A pair of LinkedIn profiles suggests that at least two Need for Speed titles will be released next year. According to the profile page of programmer Chris Mcclure, he was at NFS: Shift developer Sightly Mad Studios from August 2009 – February 2010 where he "worked on new open world technology but also worked on Need For Speed Shift too." Cleverly, Mcclure altered this statement today from "... but also worked on Need For Speed Shift 2" after his apparent reveal was spotted by superannuation (and preserved by Google's cache).

The original Shift was released in September 2009, and if Mcclure is covering his tracks, then a sequel was likely underway as work on the first game wrapped, which would allow roughly the minimum development time necessary to release Shift 2 some time during the first quarter of 2011. Recall that in February, during an earnings call, EA dated a Need for Speed game for that period. COO John Schappert described the unnamed iteration as "another big driving simulation" (Conference Call Script [PDF]). "Need For Speed: Shift 2" would be a good fit for that description and time frame.
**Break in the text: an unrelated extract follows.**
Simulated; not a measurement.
{"formula": "TiV3N4", "space_group": "Pm-3m", "property": "relaxed structure and formation energy", "method": {"name": "r²SCAN", "program": "our DFT code", "known_error": "On magnetic metals in our tests, it missed measured formation enthalpies by 0.08 eV per atom and volumes by 2% on average. Its competing phases and elements may have used one too. Put on one zero, their energies agreed within 0.13 meV per atom in nine of ten, but about one magnetic run in fifty ended in another state."}, "notes": ["The hull is built from a list of measured and predicted phases of these elements, in the same method. Most of those were relaxed by a learned potential and then loosely by DFT, which in a few left the potential's cell as it was.", "In our tests the cohesive energies of 22 transition metals missed by 0.4 eV per atom on average, and a compound carries its elements' errors in proportion.", "The states at the Fermi level are averaged over about 0.1 eV.", "A label such as N1 counts that element's sites, in the structure's order.", "The formation energy is relative to ω-Ti (lower in r²SCAN than its usual form), bcc V and N₂ molecules.", "Our list of phases has no other structure of this formula, so none was compared.", "r²SCAN can give a metal moments that are too large, or that the real one lacks, and can choose the wrong order."], "caution": "Some of these results are doubtful; see the notes after them.", "structure": {"cell": {"a": 4.18}, "sites": [["Ti", "1a", 0, 0, 0], ["V", "3c", 0, 0.5, 0.5], ["N", "1b", 0.5, 0.5, 0.5], ["N", "3d", 0.5, 0, 0]], "relaxed_in": "r²SCAN", "before_relaxation": {"source": "an ordered model of a disordered alloy, made by putting other elements into a structure from the Materials Project or the Crystallography Open Database and relaxing it with the learned potential PET-OMat", "space_group": "Pm-3m", "cell": {"a": 4.162}, "sites": [["Ti", "1a", 0, 0, 0], ["V", "3c", 0, 0.5, 0.5], ["N", "1b", 0.5, 0.5, 0.5], ["N", "3d", 0.5, 0, 0]]}}, "values": {"formation_energy_eV_per_atom": -1.432, "energy_above_hull_meV_per_atom": 70, "cohesive_energy_eV_per_atom": 6.16, "band_gap_eV": 0.0, "states_at_fermi_level_per_eV_per_atom": 0.49, "unenhanced_sommerfeld_coefficient_mJ_per_K2_per_mol_of_atoms": 1.15, "density_g_per_cm3": 5.84, "volume_Å3_per_atom": 9.13, "magnetic_order": "antiferromagnetic", "kind_of_order_is_decided_in_this_method": true, "net_moment_μB_per_formula_unit": 0.0, "dimensions_of_bonding": 3, "is_polar": false, "nearest_neighbours_Å": {"Ti–N": 2.09, "V–N": 2.09}, "neighbours": {"Ti": "6 N at 2.09 Å and 12 V at 2.96 Å [TiN₆ octahedron]", "V": "6 N at 2.09 Å, 4 Ti at 2.96 Å and 8 V at 2.96 Å [VN₆ octahedron]", "N1": "6 V at 2.09 Å", "N2": "2 Ti at 2.09 Å and 4 V at 2.09 Å"}, "lowest_mixture_of_other_formulas": [{"formula": "VN", "space_group": "P-6m2", "share_of_atoms": 0.75, "formation_energy_eV_per_atom": -1.355, "structure_is_from": "the Materials Project"}, {"formula": "TiN", "space_group": "Fm-3m", "share_of_atoms": 0.25, "formation_energy_eV_per_atom": -1.943, "structure_is_from": "the Materials Project"}], "energy_above_that_mixture_meV_per_atom": 70}, "repeats": [{"of": "relaxation and ground state", "report": ["VASP relaxed TiV₃N₄ again in r²SCAN, from our DFT code's structure but with its own starting spins, with VASP's own PAW files and energies of the elements. Our DFT code's values are in brackets.", "It has space group Pm-3m, with a = 4.181 Å (4.180 Å).", "Formation energy: −1.442 eV per atom (−1.432).", "Volume: 9.13 Å³ per atom (9.13).", "Gap: 0.00 eV (0.00).", "Net moment: 0.00 μB per formula unit (0.00).", "Largest site moment: 1.34 μB (1.34).", "Magnetism: antiferromagnetic, with no net moment. Spins are opposed in half of the V–V pairs at 2.96 Å and in all at 4.18 Å. The spins form alternating (111) layers, 2.4 Å apart. The pairs that N bridges at over 140° are V–N–V at 4.18 Å (180°), all opposed. The moments within atomic spheres, whose radii are about 0.4 of each atom's shortest bond and so grow with it, are V ±1.34 μB.", "This is the lowest state found from six collinear starts. On the structure relaxed from parallel spins, rougher runs with fewer k-points give the states these energies in meV per V, by the share of V–V pairs that are opposed: this order (half at 2.95 Å and all at 4.17 Å), −183; 2/3 at 2.95 Å and 1/3 at 4.17 Å, −98; 2/3 at 2.95 Å and none at 4.17 Å, −82; 1/3 at 2.95 Å and 1/3 at 4.17 Å, −62; parallel, 0. With each relaxed and with the full k-points, this state lies 180 meV per V below parallel spins. The list leaves out the state without moments, which lies at +61.", "This order strains the crystal by up to 0.4%, which is averaged out in the structure above."], "run_times": {"this_calculation": ["The learned potential PET-OMat, finite-difference Hessian to precondition DFT's relaxation, 4 runs: from 7 s (8 atoms) to 11 s (16 atoms) on 4 vCPUs (AMD EPYC), summing to 36 s."]}}], "notes_on_the_results": {"notes": ["A learned potential took the relaxation's first steps, and DFT finished it. Its relaxation looked for no distortion of lower symmetry, except any that an order of spins or orbitals brings. A separate calculation of its harmonic phonons, in the same method, gave an imaginary mode. That may mean that the crystal would distort at 0 K, but in a metal or a magnet it can also be only an error of that calculation. These values are for the structure as given.", "In its magnetic order, a distortion strains the crystal by up to 0.5%, which is averaged out in the structure that is given."]}, "run_times": {"relaxation_and_ground_state": ["The learned potential PET-OMat, first guess at the structure, which DFT may not use (8 atoms): 9 s on 4 vCPUs (AMD EPYC).", "Our DFT code, r²SCAN single point, 10 runs: from 5 s (8 atoms, 128 k-points, spin-polarised) to 26 s (16 atoms, 432 k-points, spin-polarised, light settings) on 4 vCPUs, summing to 2.4 min.", "Our DFT code, r²SCAN single point (16 atoms, 676 k-points, spin-polarised): 7 s on 16 vCPUs (AMD EPYC).", "Our DFT code, r²SCAN relaxation (8 atoms, 9×9×9 k-mesh, spin-polarised, 7 steps): 15 s on 4 vCPUs (Intel Xeon 6975P-C).", "Our DFT code, r²SCAN relaxation (16 atoms, 7×7×7 k-mesh, spin-polarised, 5 steps): 4 s on one H100 GPU.", "Our DFT code, r²SCAN relaxation (16 atoms, 294 k-points, spin-polarised, 6 steps): 11 s on 16 vCPUs (AMD EPYC).", "Our DFT code, r²SCAN single point with band energies (16 atoms, 676 k-points, bands at 162 k-points, spin-polarised): 58 s on 4 vCPUs (Intel Xeon).", "Together these used 20 vCPU-minutes and 4 s of an H100."]}}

"F 70%, Fe 15%"}, {"frequency_cm-1": 351, "symmetry": "Au (∥ b)", "relative_intensity": 9, "raman_active": false, "kinetic_energy": "F 81%"}, {"frequency_cm-1": 366, "symmetry": "Au (∥ b)", "relative_intensity": 32, "raman_active": false, "kinetic_energy": "F 77%, Mn 21%"}, {"frequency_cm-1": 371, "symmetry": "Ag", "relative_intensity": null, "raman_active": true, "kinetic_energy": "F 94%", "motion": "stretches Fe–F"}, {"frequency_cm-1": 376, "symmetry": "Bu (⊥ b)", "relative_intensity": 16, "raman_active": false, "kinetic_energy": "F 77%, Mn 21%"}, {"frequency_cm-1": 380, "symmetry": "Au (∥ b)", "relative_intensity": 8, "raman_active": false, "kinetic_energy": "F 93%", "motion": "stretches Fe–F"}, {"frequency_cm-1": 387, "symmetry": "Bg", "relative_intensity": null, "raman_active": true, "kinetic_energy": "F 94%"}, {"frequency_cm-1": 393, "symmetry": "Bu (⊥ b)", "relative_intensity": 4, "raman_active": false, "kinetic_energy": "F 94%", "motion": "stretches Fe–F"}, {"frequency_cm-1": 393, "symmetry": "Ag", "relative_intensity": null, "raman_active": true, "kinetic_energy": "F 90%"}, {"frequency_cm-1": 396, "symmetry": "Bg", "relative_intensity": null, "raman_active": true, "kinetic_energy": "F 94%", "motion": "stretches Fe–F"}, {"frequency_cm-1": 398, "symmetry": "Ag", "relative_intensity": null, "raman_active": true, "kinetic_energy": "F 86%"}, {"frequency_cm-1": 401, "symmetry": "Bu (⊥ b)", "relative_intensity": 29, "raman_active": false, "kinetic_energy": "F 94%", "motion": "stretches Fe–F"}, {"frequency_cm-1": 420, "symmetry": "Bg", "relative_intensity": null, "raman_active": true, "kinetic_energy": "F 84%"}, {"frequency_cm-1": 433, "symmetry": "Au (∥ b)", "relative_intensity": 1, "raman_active": false, "kinetic_energy": "F 85%", "motion": "stretches Fe–F"}, {"frequency_cm-1": 452, "symmetry": "Bg", "relative_intensity": null, "raman_active": true, "kinetic_energy": "F 72%, Fe 27%", "motion": "stretches Fe–F"}, {"frequency_cm-1": 454, "symmetry": "Bu (⊥ b)", "relative_intensity": 94, "raman_active": false, "kinetic_energy": "F 70%, Fe 29%", "motion": "stretches Fe–F"}, {"frequency_cm-1": 456, "symmetry": "Au (∥ b)", "relative_intensity": 64, "raman_active": false, "kinetic_energy": "F 74%, Fe 26%", "motion": "stretches Fe–F"}, {"frequency_cm-1": 457, "symmetry": "Ag", "relative_intensity": null, "raman_active": true, "kinetic_energy": "F 74%, Fe 26%", "motion": "stretches Fe–F"}, {"frequency_cm-1": 474, "symmetry": "Bu (⊥ b)", "relative_intensity": 100, "raman_active": false, "kinetic_energy": "F 74%, Fe 26%", "motion": "stretches Fe–F"}, {"frequency_cm-1": 474, "symmetry": "Au (∥ b)", "relative_intensity": 23, "raman_active": false, "kinetic_energy": "F 71%, Fe 29%", "motion": "stretches Fe–F"}, {"frequency_cm-1": 482, "symmetry": "Ag", "relative_intensity": null, "raman_active": true, "kinetic_energy": "F 74%, Fe 25%", "motion": "stretches Fe–F"}, {"frequency_cm-1": 487, "symmetry": "Ag", "relative_intensity": null, "raman_active": true, "kinetic_energy": "F 70%, Fe 30%", "motion": "stretches Fe–F"}, {"frequency_cm-1": 500, "symmetry": "Au (∥ b)", "relative_intensity": 10, "raman_active": false, "kinetic_energy": "F 77%, Fe 22%", "motion": "stretches Fe–F"}, {"frequency_cm-1": 506, "symmetry": "Bg", "relative_intensity": null, "raman_active": true, "kinetic_energy": "F 68%, Fe 31%", "motion": "stretches Fe–F"}, {"frequency_cm-1": 522, "symmetry": "Bu (⊥ b)", "relative_intensity": 5, "raman_active": false, "kinetic_energy": "F 94%", "motion": "stretches Fe–F"}, {"frequency_cm-1": 523, "symmetry": "Ag", "relative_intensity": null, "raman_active": true, "kinetic_energy": "F 98%", "motion": "stretches Fe–F"}, {"frequency_cm-1": 525, "symmetry": "Bg", "relative_intensity": null, "raman_active": true, "kinetic_energy": "F 87%", "motion": "stretches Fe–F"}, {"frequency_cm-1": 526, "symmetry": "Au (∥ b)", "relative_intensity": 1, "raman_active": false, "kinetic_energy": "F 96%", "motion": "stretches Fe–F"}, {"frequency_cm-1": 528, "symmetry": "Bg", "relative_intensity": null, "raman_active": true, "kinetic_energy": "F 75%, Fe 25%", "motion": "stretches Fe–F"}, {"frequency_cm-1": 541, "symmetry": "Bu (⊥ b)", "relative_intensity": 6, "raman_active": false, "kinetic_energy": "F 72%, Fe 27%", "motion": "stretches Fe–F"}]}, "structure": {"cell": {"a": 5.513, "b": 10.99, "c": 9.16, "beta": 94.55}, "sites": [["Ba", "4e", 0.2277, 0.1678, 0.0411], ["Mn", "4e", 0.188, 0.5642, 0.1197], ["Fe", "4e", 0.3058, 0.6214, 0.7349], ["F", "4e", 0.013, 0.5185, 0.7176], ["F", "4e", 0.0988, 0.735, 0.2129], ["F", "4e", 0.1423, 0.1, 0.5076], ["F", "4e", 0.2871, 0.5961, 0.5235], ["F", "4e", 0.3433, 0.6471, 0.9429], ["F", "4e", 0.4056, 0.2151, 0.7841], ["F", "4e", 0.4922, 0.0296, 0.2531]], "relaxed_in": "r²SCAN+U (U = 1.7 eV on Mn and 2.5 eV on Fe)", "starting_structure": "a measured one from the Crystallography Open Database"}, "ground_state": {"method": "r²SCAN+U", "program": "dft", "energy_above_hull_meV_per_atom": 0, "magnetic_order": "ferrimagnetic"}, "notes_on_the_results": {"notes": ["The second strongest line, at 454 cm⁻¹, is 94% as strong as the strongest, so a small error could make them change places.", "The Born charges, as means over directions and each element's atoms, are 2.70 for Ba, 2.36 for Mn, 3.36 for Fe and −1.20 for F. A line's dipole needn't follow from the mean Born charges, since their principal values run from −1.86 to −0.67 for F."]}, "run_times": {"this_property": ["r²SCAN+U finite-difference Γ-point phonons with their ground state (40 atoms, 36 k-points, spin-polarised): 26 min on 16 vCPUs (AMD EPYC).", "r²SCAN+U single point with Berry-phase polarisation, 61 runs (40 atoms, 72 k-points, spin-polarised): 40 s to 2.1 min each on 16 vCPUs, summing to 94 min.", "HSE06 single point (40 atoms, 8 k-points, spin-polarised): 63 s on 16 vCPUs (AMD EPYC).", "HSE06 DFPT permittivity and Born charges with their ground state (40 atoms, 8 k-points, further k-points of its own for the field's response, spin-polarised): 13 min on 32 vCPUs (AMD EPYC).", "Together these used 39 vCPU-hours."]}}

This brings us to the LinkedIn résumé of Rees Savidis, a writer and assistant producer at EA. Savidis notes, "Recently, I've worked on world concepts and narrative fiction for a new IP at Electronic Arts Blackbox and helped to develop the fiction and characters for the 2011 instalment [sic] in the AAA 'Need For Speed' franchise." Savidis seems to indicate that Black Box is developing a new story-driven version of Need for Speed due out next year, which is unlikely to be the "simulation" installment pegged for Q1. (The franchise has steered clear of the street racer plot line since 2008's Undercover, traversing a sort of reboot effort that has lead to the Shift sim, the casual crack-up Nitro and the soon to be launched Need for Speed: World MMO; along with Criterion's Hot Pursuit effort coming this November.)

While Black Box has a hand in a few of these new iterations, especially World, the team was given "an extended development window," as stated by EA marketing VP Keith Munro in a January 2009 GameSpot interview, "so that their next Need for Speed action game could really blow the doors off the category." Assuming that Black Box's next Need for Speed is going to be the franchise's key holiday 2011 installment, then that would be a generous three-year development cycle since the release of the developer's Undercover entry. At the least, it's plenty of time to choose the right name.